Building an array from multiple rows of data

We are almost done. We need to pick up the account information which is stored in a separate table and put it in an array. Let's generate an array of objects that contain account numbers.
select json_array(json_object('number' value account)) 
from emp_account;
The result of this query is:
[{"number":"36232"}]
[{"number":"73263"}]
[{"number":"76232"}]
[{"number":"72963"}]
That generated one array for each account number. What we need is one array for each ID value. That requires aggregating all the number JSON objects for a single ID value into a single array.
select json_arrayagg(json_object('number' value account)) 
from emp_account group by id;
JSON_ARRAYAGG is an aggregate function that works on groups of data. In this case, we are grouping on the ID column. Each account for an ID generates an object, then all of those objects are aggregated into a single array. This query returns only two rows, one for each ID value which is exactly what we were looking for.
[{"number":"36232"},{"number":"73263"}]
[{"number":"76232"},{"number":"72963"}]
This piece can be added to what we have so far to complete the generated JSON object. To return only the accounts from the EMP_ACCOUNT table for the current ID, a WHERE clause is needed. Also note that since the account array is being returned from a query, a FORMAT JSON clause needs to be added so the outer JSON_OBJECT correctly identifies the value as JSON that is already formatted.
select json_object ('id' value id, 
                    'name' value json_object ( 'first' value first_name, 
                                               'last' value last_name), 
                    'office' value office_number, 
                    'phones' value json_array 
                                 (case when home_phone is not null then 
                                     json_object('type' value 'home', 
                                                 'number' value home_phone 
                                                 ) end format json,
                                  case when work_phone is not null then 
                                     json_object('type' value 'work', 
                                                  'number' value work_phone 
                                                  ) end format json),
                    'accounts' value (select json_arrayagg(
                                                json_object('number' value account)) 
                                      from emp_account a 
                                      where a.id = e.id group by id) format json
                    absent on null) 
from empdata e;
Now we have arrived at our final result.
{"id":901,"name":{"first":"John","last":"Doe"},"office":"E-334",
      "phones":[{"type":"home","number":"555-3762"},
                {"type":"work","number":"555-7242"}],
      "accounts":[{"number":"36232"},{"number":"73263"}]}

{"id":902,"name":{"first":"Peter","last":"Pan"},"office":"E-216",
      "phones":[{"type":"work","number":"555-8925"}],
      "accounts":[{"number":"76232"},{"number":"72963"}]}

{"id":903,"name":{"first":"Mary","last":"Jones"},"office":"E-739",
      "phones":[{"type":"home","number":"555-6312"},
                {"type":"work","number":"555-4311"}]}

{"id":904,"name":{"first":"Sally","last":"Smith"},"phones":[]}

Combining JSON into one object

Let's take this one step further. Sometimes you need a single JSON document containing all the information. We will take the individual results and bundle them together.

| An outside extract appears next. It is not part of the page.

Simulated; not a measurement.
{"formula": "KBaPuBr6", "space_group": "P4_2nm", "property": "Bader charges", "method": {"name": "r²SCAN+U (U = 1 eV on Pu), with Bader's analysis of the density", "program": "our DFT code", "known_error": "In our tests on over 100 crystals, our DFT code's and VASP's mean charges of an element differed by 0.01 e in the median, and by about 0.3 e at most, in perchlorates, where our DFT code's match a calculation with all the electrons."}, "notes": ["A Bader charge is not an oxidation state: in a salt it's usually smaller, and in an alloy it also counts how the atoms share the space.", "Our own script averages the atoms' charges, and gives any maximum of the density on a bond between two like atoms of a non-metal or metalloid to those atoms.", "The values leave out spin–orbit coupling.", "The remaining notes are on the crystal's structure and ground state.", "With spin–orbit coupling a gap in r²SCAN+U is usually too narrow, so it needn't be nearer the real one than the gap without.", "r²SCAN+U can choose the wrong magnetic order, or give one to a crystal that really has none."], "caution": "The crystal's structure or ground state is in some doubt; see the notes after the results.", "structure": {"cell": {"a": 7.252, "c": 14.363}, "sites": [["K", "2a", 0, 0, 0], ["Ba", "2a", 0, 0, 0.3323], ["Pu", "2a", 0, 0, 0.666], ["Br", "4c", 0.1856, 0.1856, 0.5142], ["Br", "4c", 0.1883, 0.1883, 0.8166], ["Br", "4c", 0.218, 0.218, 0.1687]], "relaxed_in": "r²SCAN+U (U = 1 eV on Pu)", "starting_structure": "a calculated one from the Alexandria database"}, "values": {"mean_charges_e": {"K": 0.86, "Ba": 1.6, "Pu": 1.98, "Br": -0.74}, "mean_basin_volumes_Å3": {"K": 22.4, "Ba": 29.4, "Pu": 21.8, "Br": 45.7}}, "ground_state": {"method": "r²SCAN+U", "program": "our DFT code", "energy_above_hull_meV_per_atom": 55, "magnetic_order": "ferromagnetic", "kind_of_order_is_decided_in_this_method": false}, "notes_on_the_results": {"notes": ["The basins leave out 8% of the cell, where the density is under 0.001 electrons per bohr³.", "The remaining notes are on the crystal's structure and ground state.", "The ground state's moments on plutonium are the spins alone, without the orbital moments that spin–orbit coupling brings. The real moments on plutonium, and their order, may be quite different, or they may vanish.", "The magnetic order is undecided, since the lowest states are too close to rank with confidence. The spins lie 7.3 Å or more apart and hardly couple, so they would be paramagnetic at all but the lowest temperatures."]}, "run_times": {"this_property": ["Our DFT code, r²SCAN+U single point with Bader charges (18 atoms, 64 k-points, spin-polarised): 2.1 min on 16 vCPUs (Intel Xeon)."]}}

select json_object('employees' value json_arrayagg(

       json_object ('id' value id, 
                    'name' value json_object ( 'first' value first_name, 
                                               'last' value last_name), 
                    'office' value office_number, 
                    'phones' value json_array 
                                 (case when home_phone is not null then 
                                     json_object('type' value 'home', 
                                                 'number' value home_phone 
                                                 ) end format json,
                                  case when work_phone is not null then 
                                     json_object('type' value 'work', 
                                                  'number' value work_phone 
                                                  ) end format json),
                    'accounts' value (select json_arrayagg(
                                                json_object('number' value account)) 
                                      from emp_account a 
                                      where a.id = e.id group by id) format json
                    absent on null))) 
from empdata e;
First we wrap the results with a JSON_ARRAYAGG to create an array of employee information. Then we wrap the array with a JSON_OBJECT so the final result is a single JSON object. Now the result is one JSON object.
{"employees":[
{"id":901,"name":{"first":"John","last":"Doe"},"office":"E-334",
      "phones":[{"type":"home","number":"555-3762"},
                {"type":"work","number":"555-7242"}],
      "accounts":[{"number":"36232"},{"number":"73263"}]},
{"id":902,"name":{"first":"Peter","last":"Pan"},"office":"E-216",
      "phones":[{"type":"work","number":"555-8925"}],
      "accounts":[{"number":"76232"},{"number":"72963"}]},
{"id":903,"name":{"first":"Mary","last":"Jones"},"office":"E-739",
      "phones":[{"type":"home","number":"555-6312"},
                {"type":"work","number":"555-4311"}]},
{"id":904,"name":{"first":"Sally","last":"Smith"},"phones":[]}
]}

Setting the result data type

Each of the publishing functions allows you to specify the data type and format of the function's result. If you omit the RETURNING clause, the result will be a CLOB with a length of 2G and a CCSID of 1208. It will be formatted as FORMAT JSON. If you require a different result such as BSON in a VARBINARY(2000) column, add the RETURNING clause as shown here:
select json_object ('id' value id, 
                    'name' value last_name, 
                    'office' value office_number
                    returning varbinary(2000) format bson) 
from empdata;

Using a common table expression to aggregate distinct values

Suppose we want to aggregate the sales information for each sales person, listing each region in which a sale was made. In the SALES table there is an entry for every sale that was made. We need a list of the unique sales people and a list of the regions for each sales person. These are generated by using a common table expression for each one. These temporary results are used for generating the JSON objects, one for each sales person.
with sales_tmp(sales_person) as (
    select distinct(sales_person) from sales),
  region_tmp(region,sales_person) as ( 
    select distinct region, sales_person from sales)

  select json_object( key sales_person 
                      value (select JSON_ARRAYAGG(region order by region) 
                             from region_tmp r where r.sales_person = s.sales_person) 
                      format json)
FROM sales_tmp s order by sales_person;
From the sample table, the following three rows are returned:
{"GOUNOT":["Manitoba","Ontario-North","Ontario-South","Quebec"]}
{"LEE":["Manitoba","Ontario-North","Ontario-South","Quebec"]}
{"LUCCHESSI":["Manitoba","Ontario-South","Quebec"]}
If you want to return a single JSON object containing all the results, the following query using JSON_OBJECTAGG will generate it for you.
with sales_tmp(sales_person) as (
    select distinct(sales_person) from sales),
  region_tmp(region,sales_person) as ( 
    select distinct region, sales_person from sales)

  select json_objectagg( key sales_person 
                         value (select JSON_ARRAYAGG(region order by region) 
                               from region_tmp r where r.sales_person = s.sales_person) 
                         format json)
FROM sales_tmp s;
This returns one row containing one JSON object. It is broken into several lines here to make it easy to read.
{"LEE":["Manitoba","Ontario-North","Ontario-South","Quebec"],
"GOUNOT":["Manitoba","Ontario-North","Ontario-South","Quebec"],
"LUCCHESSI":["Manitoba","Ontario-South","Quebec"]}
End of change